Safeworking is the procedures and mechanisms for the safe operation of trains. This is an Australian term, but the principles, which includes signalling systems and token operations, are employed worldwide.
The goal of all safeworking systems is to prevent accidents on railway lines, particularly two trains running into each other.
The basic principle of all safeworking systems is to divide the railway lines up into "blocks", and to ensure that no more than one train is in each block at any one time. Blocks can be sections of line between stations, signal boxes (US: interlockings), signals, crossing loops, or other designated locations. Some modern computer-controlled systems are based on "moving blocks", in which the blocks are not between fixed locations, but move as the train moves. A block might then be defined as being a certain distance behind a moving train, and the computers ensure that no other train enters that block.
Some safeworking systems have to handle trains travelling over a section of line in the same direction, where the danger is that a following train catches up to a preceding train and runs into the back of it, especially if the previous train has stopped for some reason.

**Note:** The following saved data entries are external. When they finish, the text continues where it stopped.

Computed values

r2SCAN run on (010) Ir₃ZrMg₂ surface in Cmmm, orthorhombic, d_slab = 6.7 Å (remark: doubtful) finished: density of states within about 0.2 eV of the Fermi level = 0.677 states/eV per atom
TM run on PtSbAs in P21/c, (001) surface, 6.3 Å film finished: density of states within about 0.2 eV of the Fermi level = 0.428 states/eV per atom
BLYP run on (101) In₄AuRh surface in P4/mmm, tetragonal, d_slab = 3.7 Å finished: density of states within about 0.2 eV of the Fermi level = 0.636 states/eV per atom
PBEsol run on Al₂InNi₃ in P4/mmm, tetragonal finished: density of states within about 0.2 eV of the Fermi level = 0.370 states/eV per atom
PBEsol run on (100) ZnNiPtHf surface in I4̄m2, tetragonal, d_slab = 4.0 Å finished: density of states within about 0.2 eV of the Fermi level = 0.482 states/eV per atom
LDA run on (110) CuNiYMg surface in F4̄3m, cubic, d_slab = 4.6 Å (remark: doubtful: the k-mesh, or the interpolation on it, may be too coarse) finished: density of states within about 0.2 eV of the Fermi level = 0.558 states/eV per atom
PBEsol run on Pt2SnBi in P-6m2 finished: density of states within about 0.2 eV of the Fermi level = 0.395 states/eV per atom, mean Fermi velocity = 8.643 10⁵ m/s
optB88-vdW run on (110) ordered Hf₀.₅Zr₂.₅Ru₂ surface in P4/mmm, tetragonal, d_slab = 9.1 Å finished: density of states within about 0.2 eV of the Fermi level = 0.801 states/eV per atom
PBEsol run on (100) GaFe₅ surface in C2/m, monoclinic, d_slab = 13.8 Å finished: density of states within about 0.2 eV of the Fermi level = 0.813 states/eV per atom, spin polarisation near the Fermi level = -17.20 %, largest spin moment on one atom = 2.632 μB
HSE06 run on (010) AlRu₃Sc₂ surface in Cmmm, orthorhombic, d_slab = 19.7 Å finished: density of states within about 0.2 eV of the Fermi level = 0.485 states/eV per atom
r²SCAN+rVV10 run on (110) Co₃ZrSc₂ surface in P4/mmm, tetragonal, d_slab = 8.8 Å finished: density of states within about 0.2 eV of the Fermi level = 0.601 states/eV per atom, spin polarisation near the Fermi level = -3.62 %, largest spin moment on one atom = 1.430 μB
r2SCAN run on Pd₄SrSi₄, (100)-oriented slab, thickness ≈ 8 Å, indices referred to the ordered cell, Cu substituted for the outermost Pd finished: density of states within about 0.2 eV of the Fermi level = 0.277 states/eV per atom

Sc2Hf2N3 (C2/m) by r2SCAN → magnitude of e²qQ/h at the Hf site 1385 MHz, frequency of the uppermost Hf NQR line 297 MHz
orthorhombic LaMnRu (#74) by r2SCAN → magnitude of e²qQ/h at the Mn site 64.6 MHz, frequency of the uppermost Mn NQR line 18.0 MHz, electric field gradient Vzz at Ru 15.2 ×10²¹ V/m², asymmetry parameter η of the Ru EFG tensor 0.27, magnitude of e²qQ/h at the Ru site 169 MHz, frequency of the uppermost Ru NQR line 50.0 MHz
monoclinic NbV2Ga2 (#12) by r2SCAN → magnitude of e²qQ/h at the V site 1.46 MHz, frequency of the uppermost V NQR line 0.300 MHz, electric field gradient Vzz at Ga -7.94 ×10²¹ V/m², asymmetry parameter η of the Ga EFG tensor 0.60, magnitude of e²qQ/h at the Ga site 32.8 MHz, frequency of the uppermost Ga NQR line 17.4 MHz
tetragonal MgPd4PtAs (#123) by r2SCAN → magnitude of e²qQ/h at the As site 18.5 MHz, frequency of the uppermost As NQR line 9.24 MHz
Ca2Ni3Ge (P63/mmc) by r2SCAN → magnitude of e²qQ/h at the Ni site 9.88 MHz, frequency of the uppermost Ni NQR line 4.95 MHz, electric field gradient Vzz at Ge 0.11 ×10²¹ V/m², asymmetry parameter η of the Ge EFG tensor 0.00, magnitude of e²qQ/h at the Ge site 0.515 MHz, frequency of the uppermost Ge NQR line 0.086 MHz
tetragonal La2Pt4AsP3 (#115) by r2SCAN → magnitude of e²qQ/h at the As site 53.2 MHz, frequency of the uppermost As NQR line 26.6 MHz
monoclinic Ca(BF4)2 (#15) by r2SCAN → magnitude of e²qQ/h at the B site 0.075 MHz, frequency of the uppermost B NQR line 0.039 MHz
Li2SrCoO4 (I-42m) by r2SCAN+U → magnitude of e²qQ/h at the Sr site 5.65 MHz, frequency of the uppermost Sr NQR line 0.942 MHz, electric field gradient Vzz at Co -0.99 ×10²¹ V/m², asymmetry parameter η of the Co EFG tensor 0.00, magnitude of e²qQ/h at the Co site 10.1 MHz, frequency of the uppermost Co NQR line 2.16 MHz
tetragonal SrNbIr (#129) by r2SCAN → magnitude of e²qQ/h at the Nb site 61.3 MHz, frequency of the uppermost Nb NQR line 10.2 MHz
orthorhombic PtCuSb (#64) by r2SCAN → magnitude of e²qQ/h at the Sb site 113 MHz, frequency of the uppermost Sb NQR line 31.3 MHz
monoclinic BaMg11Zn (#12) by r2SCAN → magnitude of e²qQ/h at the Zn site 2.57 MHz, frequency of the uppermost Zn NQR line 0.689 MHz
tetragonal BaNbRhAs2 (#119) by r2SCAN → magnitude of e²qQ/h at the As site 68.1 MHz, frequency of the uppermost As NQR line 35.7 MHz
orthorhombic TaCoIrPt (#47) by r2SCAN → magnitude of e²qQ/h at the Co site 20.3 MHz, frequency of the uppermost Co NQR line 4.05 MHz
monoclinic RbZn(HSeO3)2Cl (#13) by r2SCAN → magnitude of e²qQ/h at the Zn site 8.25 MHz, frequency of the uppermost Zn NQR line 2.24 MHz, electric field gradient Vzz at H 2.84 ×10²¹ V/m², asymmetry parameter η of the H EFG tensor 0.14, magnitude of e²qQ/h at the H site 0.196 MHz, frequency of the uppermost H NQR line 0.154 MHz
tetragonal Hf2Ni2Cu2InAl (#115) by r2SCAN → magnitude of e²qQ/h at the Cu site 5.97 MHz, frequency of the uppermost Cu NQR line 3.12 MHz, electric field gradient Vzz at In -0.01 ×10²¹ V/m², electric field gradient Vzz at Al 0.13 ×10²¹ V/m², asymmetry parameter η of the Al EFG tensor 0.00, magnitude of e²qQ/h at the Al site 0.453 MHz
tetragonal Sr2MnPd4Ge3 (#115) by r2SCAN → magnitude of e²qQ/h at the Mn site 25.5 MHz, frequency of the uppermost Mn NQR line 7.66 MHz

Other systems have to handle trains travelling over a section of line in both directions, as happens with single-track railway lines. This case has the additional danger of two trains entering the section from opposite ends and running head-on into each other.
Types of systems
Various safeworking systems have been developed, starting from very simple systems and progressing to more and more complex and foolproof systems. In many cases, these systems were developed or improved as the result of accidents. The result is that railways now are the safest form of transport.

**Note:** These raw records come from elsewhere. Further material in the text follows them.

DFT results

t-HfO2:Ga (P42/nmc) with 18.8% Ga on the cation sublattice and 4.69% charge-compensating V_O on the O sublattice, zero stress, one Hf26Ga6O61 special quasirandom structure (SQS) by GGA-PBEsol (remark: not checked against measurements; the tetragonal cell is distorted, and is tetragonal only on average) → shortest axis of the pseudocubic unit cell 5.031 Å, intermediate-length cell edge in the pseudocubic setting 5.061 Å, longest pseudocubic lattice parameter 5.141 Å
tetragonal (P42/nmc) ZrO2 with Ba on 6.25% of the cation sites and compensating vacancies on 3.12% of the O sites, clamped to the polar phase's (111) plane at +2% biaxial strain, in its own lowest orientation, one quasi-random Zr30Ba2O62 cell by GGA-PBEsol (remark: not checked against measurements; the tetragonal cell is distorted, and is tetragonal only on average) → shortest axis of the pseudocubic unit cell 5.148 Å, intermediate-length cell edge in the pseudocubic setting 5.169 Å, longest pseudocubic lattice parameter 5.232 Å
Ti-doped tetragonal HfO2 (P42/nmc) with 3.12% of the cation sites substituted, zero stress, one Hf31TiO64 special quasirandom structure (SQS) by r²SCAN (remark: not checked against measurements) → shortest axis of the pseudocubic unit cell 5.054 Å, intermediate-length cell edge in the pseudocubic setting 5.054 Å, longest pseudocubic lattice parameter 5.203 Å
tetragonal P42/nmc phase of Hf0.5Zr0.5O2 with La (12.5% of cation sites) and Ti (6.25% of cation sites), charge-balanced by vacancies on 3.12% of the O sublattice, zero stress, one Hf13Zr13La4Ti2O62 special quasirandom structure (SQS) by r²SCAN (remark: not checked against measurements; the tetragonal cell is distorted, and is tetragonal only on average) → shortest axis of the pseudocubic unit cell 5.147 Å, intermediate-length cell edge in the pseudocubic setting 5.166 Å, longest pseudocubic lattice parameter 5.223 Å
Pb-doped antipolar orthorhombic Pbca ZrO2 with 3.12% Pb on the cation sites and 1.56% charge-compensating O vacancies on the O sites, zero stress, one Zr31PbO63 special quasirandom structure (SQS) by r²SCAN+rVV10 (remark: not checked against measurements) → shortest axis of the pseudocubic unit cell 5.026 Å, intermediate-length cell edge in the pseudocubic setting 5.104 Å, longest pseudocubic lattice parameter 5.276 Å
non-polar orthorhombic Hf0.25Zr0.75O2 (space group Pbcn) doped with 3.12 cat.% Ce, zero stress, one Zr24Hf7CeO64 special quasirandom structure (SQS) by r²SCAN+rVV10 → shortest axis of the pseudocubic unit cell 5.017 Å, intermediate-length cell edge in the pseudocubic setting 5.195 Å, longest pseudocubic lattice parameter 5.637 Å
barium-doped HfO2, monoclinic P21/c polymorph, 3.12% cation-site substitution, 1.56% of O sites vacant as compensation, in-plane lattice fixed to the polar phase's (001) plane at -3% biaxial strain, most stable orientation of this phase, one Hf31BaO63 special quasirandom structure by r²SCAN (remark: not checked against measurements) → shortest axis of the pseudocubic unit cell 4.882 Å, intermediate-length cell edge in the pseudocubic setting 5.111 Å, longest pseudocubic lattice parameter 5.413 Å
monoclinic P21/c HfO2, in-plane lattice fixed to the polar phase's (001) plane at -3% biaxial strain, most stable orientation of this phase by GGA-PBEsol (remark: not checked against measurements) → shortest axis of the pseudocubic unit cell 4.867 Å, intermediate-length cell edge in the pseudocubic setting 5.071 Å, longest pseudocubic lattice parameter 5.392 Å
lanthanum and gadolinium co-doped monoclinic HfO2 (P21/c) on 3.12% and 3.12% of cation sites respectively, with 1.56% of O sites vacant for charge compensation, zero stress, one Hf30LaGdO63 special quasirandom structure (SQS) by DFT-LDA (remark: not checked against measurements) → shortest axis of the pseudocubic unit cell 5.072 Å, intermediate-length cell edge in the pseudocubic setting 5.169 Å, longest pseudocubic lattice parameter 5.234 Å
monoclinic P21/c Hf0.5Zr0.5O2, in-plane lattice fixed to the polar phase's (011) plane at 0% biaxial strain, most stable orientation of this phase, one Hf16Zr16O64 special quasirandom structure by DFT-LDA (remark: not checked against measurements) → shortest axis of the pseudocubic unit cell 5.057 Å, intermediate-length cell edge in the pseudocubic setting 5.198 Å, longest pseudocubic lattice parameter 5.343 Å
antipolar orthorhombic (Pbca) HfO2 with Si on 6.25% of the cation sites, clamped to the polar phase's (001) plane at 0% biaxial strain, in its own lowest orientation, one quasi-random Hf30Si2O64 cell by r²SCAN (remark: not checked against measurements) → shortest axis of the pseudocubic unit cell 4.997 Å, intermediate-length cell edge in the pseudocubic setting 5.019 Å, longest pseudocubic lattice parameter 5.298 Å
tetragonal (P42/nmc) Hf0.5Zr0.5O2 with In on 12.5% of the cation sites and compensating vacancies on 3.12% of the O sites, stress-free, one quasi-random Hf14Zr14In4O62 cell by r²SCAN (remark: not checked against measurements; the tetragonal cell has distorted in this method) → shortest axis of the pseudocubic unit cell 5.097 Å, intermediate-length cell edge in the pseudocubic setting 5.120 Å, longest pseudocubic lattice parameter 5.192 Å
tetragonal polymorph of Hf0.25Zr0.75O2 (P42/nmc), zero stress, one Zr24Hf8O64 special quasirandom structure (SQS) by DFT-LDA → shortest axis of the pseudocubic unit cell 5.024 Å, intermediate-length cell edge in the pseudocubic setting 5.024 Å, longest pseudocubic lattice parameter 5.109 Å
antipolar orthorhombic (Pbca) HfO2 with Mg on 3.12% of the cation sites and compensating vacancies on 1.56% of the O sites, clamped to the polar phase's (111) plane at +1% biaxial strain, in its own lowest orientation, one quasi-random Hf31MgO63 cell by DFT-LDA (remark: not checked against measurements) → shortest axis of the pseudocubic unit cell 4.981 Å, intermediate-length cell edge in the pseudocubic setting 5.026 Å, longest pseudocubic lattice parameter 5.201 Å
tetragonal polymorph of HfO2 (P42/nmc) with 6.25% of its cation sites taken by La and 3.12% by Mo, zero stress, one Hf29La2MoO64 special quasirandom structure (SQS) by r²SCAN+rVV10 (remark: not checked against measurements; the tetragonal cell is distorted, and is tetragonal only on average) → shortest axis of the pseudocubic unit cell 5.102 Å, intermediate-length cell edge in the pseudocubic setting 5.110 Å, longest pseudocubic lattice parameter 5.186 Å
Ca-doped antipolar orthorhombic Pbca HfO2 with 3.12% Ca on the cation sites and 1.56% charge-compensating O vacancies on the O sites, in-plane lattice fixed to the polar phase's (001) plane at +1% biaxial strain, most stable orientation of this phase, one Hf31CaO63 special quasirandom structure by GGA-PBEsol (remark: not checked against measurements) → shortest axis of the pseudocubic unit cell 4.967 Å, intermediate-length cell edge in the pseudocubic setting 5.071 Å, longest pseudocubic lattice parameter 5.285 Å
t-ZrO2:Y (P42/nmc) with 6.25% Y on the cation sublattice and 1.56% charge-compensating V_O on the O sublattice, in-plane lattice fixed to the polar phase's (111) plane at -2% biaxial strain, most stable orientation of this phase, one Zr30Y2O63 special quasirandom structure by GGA-PBEsol (remark: not checked against measurements) → shortest axis of the pseudocubic unit cell 5.067 Å, intermediate-length cell edge in the pseudocubic setting 5.077 Å, longest pseudocubic lattice parameter 5.176 Å
antipolar orthorhombic (Pbca) Hf0.5Zr0.5O2 with Ce on 6.25% of the cation sites, clamped to the polar phase's (001) plane at -3% biaxial strain, in its own lowest orientation, one quasi-random Hf15Zr15Ce2O64 cell by r²SCAN (remark: not checked against measurements) → shortest axis of the pseudocubic unit cell 4.926 Å, intermediate-length cell edge in the pseudocubic setting 5.127 Å, longest pseudocubic lattice parameter 5.315 Å
t-phase Hf0.5Zr0.5O2 (P42/nmc) doped with 6.25% Ga (cation-site basis) and 3.12% F (anion-site basis), zero stress, one Hf15Zr15Ga2O62F2 special quasirandom structure (SQS) by r²SCAN (remark: not checked against measurements) → shortest axis of the pseudocubic unit cell 5.075 Å, intermediate-length cell edge in the pseudocubic setting 5.079 Å, longest pseudocubic lattice parameter 5.226 Å
tetragonal P42/nmc phase of ZrO2 with Al (6.25% of cation sites) and Ga (6.25% of cation sites), charge-balanced by vacancies on 3.12% of the O sublattice, zero stress, one Zr28Al2Ga2O62 special quasirandom structure (SQS) by DFT-LDA (remark: not checked against measurements; the tetragonal cell is distorted, and is tetragonal only on average) → shortest axis of the pseudocubic unit cell 5.005 Å, intermediate-length cell edge in the pseudocubic setting 5.029 Å, longest pseudocubic lattice parameter 5.107 Å
P21/c monoclinic phase of HfO2 with Si dopants on 6.25% of cation sites and Ce co-dopants on 6.25%, zero stress, one Hf28Si2Ce2O64 special quasirandom structure (SQS) by DFT-LDA (remark: not checked against measurements) → shortest axis of the pseudocubic unit cell 5.068 Å, intermediate-length cell edge in the pseudocubic setting 5.089 Å, longest pseudocubic lattice parameter 5.296 Å
Lu-doped antipolar orthorhombic Pbca ZrO2 with 12.5% Lu on the cation sites and 3.12% charge-compensating O vacancies on the O sites, zero stress, one Zr28Lu4O62 special quasirandom structure (SQS) by GGA-PBEsol (remark: not checked against measurements) → shortest axis of the pseudocubic unit cell 5.069 Å, intermediate-length cell edge in the pseudocubic setting 5.112 Å, longest pseudocubic lattice parameter 5.239 Å
Ce-doped tetragonal ZrO2 (P42/nmc) with 6.25% of the cation sites substituted, in-plane lattice fixed to the polar phase's (111) plane at +1% biaxial strain, most stable orientation of this phase, one Zr30Ce2O64 special quasirandom structure by r²SCAN+rVV10 (remark: not checked against measurements) → shortest axis of the pseudocubic unit cell 5.118 Å, intermediate-length cell edge in the pseudocubic setting 5.123 Å, longest pseudocubic lattice parameter 5.248 Å
t-Hf0.5Zr0.5O2:Y (P42/nmc) with 6.25% Y on the cation sublattice and 1.56% charge-compensating V_O on the O sublattice, in-plane lattice fixed to the polar phase's (111) plane at +2% biaxial strain, most stable orientation of this phase, one Hf15Zr15Y2O63 special quasirandom structure by r²SCAN+rVV10 (remark: not checked against measurements; the tetragonal cell is distorted, and is tetragonal only on average) → shortest axis of the pseudocubic unit cell 5.106 Å, intermediate-length cell edge in the pseudocubic setting 5.128 Å, longest pseudocubic lattice parameter 5.225 Å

One of the earliest safeworking systems introduced to railways was "timetable operation". In this system, trains are scheduled in such a way that no more than one train would be in any one section (block) at one time. This system only worked as long as the trains ran on time. If a train was delayed for any reason, another train might enter the same section, unaware that the previous train had not yet left the section.
Time interval working
An improvement on timetable operation was time interval working, in which railway police (as they were originally called in Britain) didn't allow a train to enter the next section of track until a given interval of time had passed since the previous train entered the section.

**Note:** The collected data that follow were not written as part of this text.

## CaBe2N2 (space group I4/mcm)
DD-RSH-CAM results
theoretical band gap: 4.47 eV

## zinc(II) nitrate (Zn(NO3)2) (space group R-3)
r2SCAN+rVV10 results
theoretical band gap: 2.87 eV

## Tl4CuSe3 (space group R3m)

This had the effect of ensuring that two trains didn't enter the same section of track closely together, reducing the risk that the following train would catch up to the leading train and run into the back of it.
The railway police used flags by day and lamps by night to signal to the drivers of trains whether they were permitted to enter the next section of track or had to wait.
Block telegraph working
With the invention of the telegraph system, railways were able to improve safety by having the railway police, who became known as signalmen, control the entry of trains to sections based on whether or not the previous train had arrived at the other end of the section.
A system of bell codes was devised so that when a train arrived at the end of a section, the signalman could use the telegraph to send a message back to the signalman at the start of the section, advising him that the train had arrived and the section was now clear for the next train.
For single-line sections of railway, where the normal routine was for trains to pass through the section in alternate directions, a system known as token working, or staff working was developed.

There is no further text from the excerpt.